# What to do:
**1.** Answer these questions from the interview with Caleb Shenk.
(a) What are the four major steps in making a crossword?
(b) What did Caleb Shenk take along on the walk around campus?
(c) What was the maximum number of words for the grid?
**2.** Decide whether each statement below agrees with the interview with Caleb Shenk, giving yes or no and quoting the words that settle it.
(a) Caleb Shenk's favorite part of this grid was the cluing.
(b) The revealer ended up being ENEWS.
(c) Caleb Shenk found phrases with the "e"-removed words on xwordinfo.com.

# Reading text:
=====
An Interview with Caleb Shenk, Winner of the 2022 Crossword Scholarship

Winner's Interview

After another year of competitive puzzle submissions, we were delighted to connect with Caleb Shenk, the winner of this year’s crossword scholarship. Visit our 2022 Scholarship Winner page to see all our finalists.

Read on to hear more about his experience with crosswords, journalism, and advice for aspiring cruciverbalists.

Can you tell us a little bit about your crossword creation process?

Making a crossword has four major steps — theme, grid construction, fill, and cluing — and my favorite part of this grid was certainly the theme. I toyed with a tennis-themed crossword, but couldn’t come up with wordplay that I liked. I then thought about my work with our college newspaper, and how I’m going to work with the digital aspect next year. I thought of an “eNewspaper” idea, and how adding an “e” to words could create new words that related to a newspaper. (It ended up working better to have the revealer be ENEWS, rather than eNewspaper.)

Once I had that seed in my head of what I wanted to create, I went on a walk around campus with a notebook in my hand and tried to think of words that would fit my theme material. I find that walking can help me brainstorm, and I didn’t let myself go back inside until I had four options. I ended up with four words that fit the criteria: relating to a newspaper, having the letter “e,” and creating an etymologically distinct word if the “e” was removed. It was a small list, so I’m glad it worked out. I then went to xwordinfo.com, and found phrases with the “e”-removed words, and went from there.

One hard part of the process was the fill. I generally don’t mind it, but it just happened that twice, I started cluing my grid but then realized I had to rework my fill. The first time I realized I unintentionally had two obscure words crossing and had to redo about half of the grid, and the second time I realized I had accidentally included 80 words in the grid, when 78 was the maximum. So, I had to redesign the entire grid, which wasn’t super fun, but I’m happy with how it turned out.
=====
# Material provided:
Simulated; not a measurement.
{"formula": "LaCeGeI2", "space_group": "P3m1", "property": "magnetic ground state among collinear orders", "method": {"name": "r²SCAN+rVV10", "program": "dft", "known_error": "On compounds of Ce, Yb and the actinides in our tests, it told rightly whether a magnet has a net moment or is an antiferromagnet in 29 of 41, and gave moments to 30 of 43 that have no magnetic order. Its competing phases and elements may have used any of our builds. Put on one zero, their energies agreed within 0.13 meV per atom in nine of ten, but about one magnetic run in fifty ended in another state."}, "notes": ["The moments are spins alone, and a site's is that within a sphere whose radius is about 0.4 of its atom's shortest bond.", "r²SCAN leaves the 4f electron of trivalent Ce at the Fermi level, which can make an insulator a metal. A partly filled 4f shell has several states in r²SCAN, and a calculation can end in one that is up to 0.1 eV per atom above the lowest.", "The ground state leaves out spin–orbit coupling, which may narrow or close its gap.", "Beside the open 4f shell of trivalent Ce, Eu or Yb, the gap in r²SCAN+rVV10 usually opens at the 4f levels, and was 4 to 8 times too narrow in our tests on five oxides.", "The moment on Ce is the spin alone, without the orbital moment, which opposes the spin and is usually larger."], "caution": "Some of these results are doubtful; see the notes after them.", "structure": {"cell": {"a": 4.441, "c": 10.849}, "sites": [["La", "1a", 0, 0, 0], ["Ce", "1b", "1/3", "2/3", 0.3074], ["Ge", "1c", "2/3", "1/3", 0.1557], ["I", "1a", 0, 0, 0.4941], ["I", "1b", "1/3", "2/3", 0.8084]], "relaxed_in": "r²SCAN+rVV10", "starting_structure": "a calculated one from the Open Quantum Materials Database"}, "values": {"magnetic_order": "antiferromagnetic", "kind_of_order_is_decided_in_this_method": false, "net_moment_μB_per_formula_unit": 0.0, "site_moments_μB": {"Ce": [1.02, -1.02]}, "list_of_orders": [{"order": "spins opposed in 1/3 of the Ce–Ce pairs at 4.44 Å and none at 10.85 Å", "energy_meV_per_magnetic_atom": -0.2}, {"order": "parallel spins", "energy_meV_per_magnetic_atom": 0}, {"order": "the ground state's order (spins opposed in 2/3 of the Ce–Ce pairs at 4.44 Å and none at 10.85 Å)", "energy_meV_per_magnetic_atom": 0.4}, {"order": "spins opposed in 2/3 of the Ce–Ce pairs at 4.44 Å and all at 10.85 Å", "energy_meV_per_magnetic_atom": 154}]}, "ground_state": {"method": "r²SCAN+rVV10", "program": "dft", "energy_above_hull_meV_per_atom": 2}, "notes_on_the_results": {"notes": ["By their coarse meshes of k-points, the list's energies can be several meV off.", "The magnetic order is undecided, since the states that were compared may fill their orbitals differently. The values are for the one that ends lowest. Spins are opposed in 2/3 of the Ce–Ce pairs at 4.44 Å. The spins form alternating (100) layers, 3.8 Å apart.", "This is the lowest state found from six collinear starts. The list's distances and energies, per Ce, are from rougher runs with fewer k-points, on the structure relaxed from parallel spins. With the full k-points, and relaxed only where that promised a gain, this state lies 85 meV per Ce below parallel spins. Relaxing this order promised next to no gain, so its structure is the one to which the parallel start relaxed. The order that is lowest in the list ends 0.5 meV per Ce above this one. The list leaves out further states, from +238 up.", "In our runs on such 4f spins, the parallel order and the best opposed one mostly lie within a few meV, so a difference this large probably comes from another filling of the 4f orbitals. So the order is in doubt.", "Its bands and formation energy have no values with spin–orbit coupling, since the further runs for that didn't find the crystal's gap again, even without the coupling.", "The sizes of their spin moments in μB with the coupling, and in brackets without it, are: Ce 1.00 (1.01)."]}}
=====
# Task-by-task results:
**1.**
(a) Theme, grid construction, fill, and cluing.
(b) A notebook.
(c) 78.

**2.**
(a) No: "my favorite part of this grid was certainly the theme"
(b) Yes: "It ended up working better to have the revealer be ENEWS, rather than eNewspaper."
(c) Yes: "I then went to xwordinfo.com, and found phrases with the “e”-removed words"